Hi.  You’re not right for me.  This isn’t going to work because of a, b, and c.  Even more so now that you’ve just committed d.  Here’s a feel better package, but after that you need to leave.  Simply put, you’re fired. 

There’s no easy way to say it.  Whether you’re ending a business or personal relationship, your message is as clear as, “We are not a match.  You are not helping me, and I am not helping you.  Please leave.”

In my time serving on MPowered’s executive team, one of the deepest and lasting learning experiences has been in learning when to let go–if at all.  Whether it’s a peer, a fellow leader, or friend, it never gets any easier.  But there’s certainly ways to make the road a little less rocky, and taste a little more like mint chocolate chip.
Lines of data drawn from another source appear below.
| −xx | −0.169 | −0.080 | −0.042 | −0.009 | −0.001 | 0.012 | 0.046 | 0.026 |
| +yy | 0.076 | 0.215 | 0.060 | 0.001 | −0.005 | −0.010 | 0.059 | 0.035 |
| −yy | −0.080 | −0.226 | −0.070 | −0.001 | 0.006 | 0.010 | 0.061 | 0.033 |
| +zz | 0.037 | 0.059 | 0.169 | −0.003 | 0.006 | 0.000 | 0.047 | 0.050 |
| −zz | −0.044 | −0.071 | −0.194 | 0.002 | −0.005 | 0.002 | 0.052 | 0.047 |
| +yz | 0.008 | −0.001 | −0.007 | 0.049 | 0.002 | −0.006 | 0.013 | 0.029 |
| −yz | −0.009 | −0.002 | −0.001 | −0.049 | −0.001 | 0.007 | 0.014 | 0.029 |
| +xz | 0.002 | −0.006 | 0.003 | 0.002 | 0.024 | 0.005 | 0.007 | 0.023 |
| −xz | −0.001 | 0.004 | −0.008 | −0.001 | −0.023 | −0.004 | 0.006 | 0.024 |
| +xy | −0.011 | −0.010 | −0.002 | −0.007 | 0.005 | 0.055 | 0.015 | 0.045 |
| −xy | 0.011 | 0.010 | 0.000 | 0.007 | −0.004 | −0.053 | 0.014 | 0.046 |

Each column of the stiffness is the difference between two such stresses over 0.012. So C₁₁ = (0.162 − (−0.169))/0.012 = 27.6 GPa. Making the matrix symmetric and giving it the relaxed structure's symmetry changes no entry by more than 0.1 GPa.

| C (GPa) | xx | yy | zz | yz | xz | xy |
| --- | --- | --- | --- | --- | --- | --- |
| xx | 27.6 | 13.0 | 6.7 | 1.4 | 0.2 | −1.8 |
| yy | 13.0 | 36.8 | 10.8 | 0.1 | −0.9 | −1.7 |
| zz | 6.7 | 10.8 | 30.2 | −0.5 | 0.9 | −0.2 |
| yz | 1.4 | 0.1 | −0.5 | 8.1 | 0.3 | −1.1 |
| xz | 0.2 | −0.9 | 0.9 | 0.3 | 3.8 | 0.8 |
| xy | −1.8 | −1.7 | −0.2 | −1.1 | 0.8 | 8.9 |

Its least eigenvalue is 3.6 GPa, so it resists every strain. Its inverse is the compliance S, and one over the sum of S's upper left nine entries is the static bulk modulus under even pressure, 16.5 GPa.

#### Grüneisen parameters

The force constants were calculated again in each of the twelve strained cells. A mode with eigenvector e and angular frequency ω then has γᵢ = −⟨e|∂D/∂εᵢ|e⟩/(2ω²) = −∂ln ω/∂εᵢ, where D is the dynamical matrix, and its volume parameter is the mean of γ along x, y and z. The optical modes at Γ are these. Modes within 0.005 THz share their mean. No separate long-range electric term is added to the phonons, so the splitting of longitudinal from transverse optical modes is missing at Γ and rough near it.

| Mode | THz | Mostly | γ xx | γ yy | γ zz | γ volume |
| --- | --- | --- | --- | --- | --- | --- |
| 4 | 0.55 | F 36% | −1.16 | 2.06 | −0.35 | 0.19 |
| 5 | 0.76 | F 39% | −0.78 | 1.57 | 1.10 | 0.63 |
| 6 | 0.77 | F 41% | 1.55 | 1.24 | 1.02 | 1.27 |
| 7 | 0.89 | F 35% | 1.03 | 1.61 | 1.21 | 1.28 |
| 8 | 0.93 | F 51% | 1.27 | 3.38 | 1.64 | 2.10 |
| 9 | 1.07 | F 49% | −1.39 | 1.94 | −0.71 | −0.05 |
| 10 | 1.10 | F 47% | 0.29 | −0.81 | 2.14 | 0.54 |
| 11 | 1.15 | F 53% | 0.74 | −0.21 | 1.89 | 0.81 |
| 12 | 1.23 | Pb 49% | 0.97 | 1.77 | 1.56 | 1.43 |
| 13 | 1.38 | F 38% | 0.84 | 1.70 | 2.23 | 1.59 |
| 14 | 1.42 | F 51% | 0.10 | 0.39 | 0.65 | 0.38 |
| 15 | 1.48 | Pb 42% | 0.12 | 1.28 | 1.45 | 0.95 |
| 16 | 1.54 | F 54% | 1.32 | 0.97 | 1.00 | 1.10 |
| 17 | 1.60 | F 64% | 1.30 | 1.27 | 1.48 | 1.35 |
| 18 | 1.75 | F 48% | 1.22 | 1.59 | 3.20 | 2.00 |
| 19 | 1.80 | F 66% | 2.90 | 1.90 | 0.21 | 1.67 |
| 20 | 1.84 | F 56% | 0.69 | 0.51 | 0.88 | 0.69 |
| 21 | 1.90 | F 65% | 2.10 | 1.36 | 2.21 | 1.89 |
| 22 | 2.01 | F 44% | 0.65 | 1.63 | 1.59 | 1.29 |
| 23 | 2.05 | F 59% | −0.25 | 1.35 | 1.41 | 0.84 |
| 24 | 2.12 | F 53% | 1.80 | 2.32 | 3.11 | 2.41 |
| 25 | 2.20 | F 65% | 1.45 | 1.16 | 2.85 | 1.82 |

  • Leave the emotions at home.  Tensions are high.  Emotions are the last thing this recipe for disaster needs.  Be cognizant of your body language, your tone, and most importantly, your volume.  It’s in our nature to mirror the person across from us, and once things have escalated, there’s no turning back.  
  • Use specific examples.  Be ready to refer to specific straws that have broken the camel’s back.  Avoid accusations, and instead point to ways that the person on the other end has broken your contract, agreement, or collaboration.  Facts will have never seemed so friendly, and instead of fingerpointing with “You did x” or “You didn’t understand y,” speak for yourself!  Try “I feel that when you did x” or “I think you didn’t understand y.”  
  • Anticipate reactions.  You can never fully prepare yourself for the reaction on the other end, but it doesn’t hurt to empathize.  There’s no reason to be unnecessarily harsh or meek if that’s not either yours or his/her style.  Be deliberate in your delivery.
  • Keep it in person, not on paper…or print!  Two words: email forwarding.  Sound scary?  It is.
  • Short, sweet, and safe.  Concise, to-the-point statements will carry you through, and lessen the pain for both sides of the table.  Now’s not the time for long-winded goodbyes, or a recap of an annual performance report.  Focus on the issues at hand and what has provoked this act.  
  • End on a positive note.  It’s over.  Why scold, nag, or be upset?  After all, this is a person you’ve worked with, and at least at one point (if not still) enjoyed being around!  Have a heart.  We all do.  And you never know when you’ll cross paths again. 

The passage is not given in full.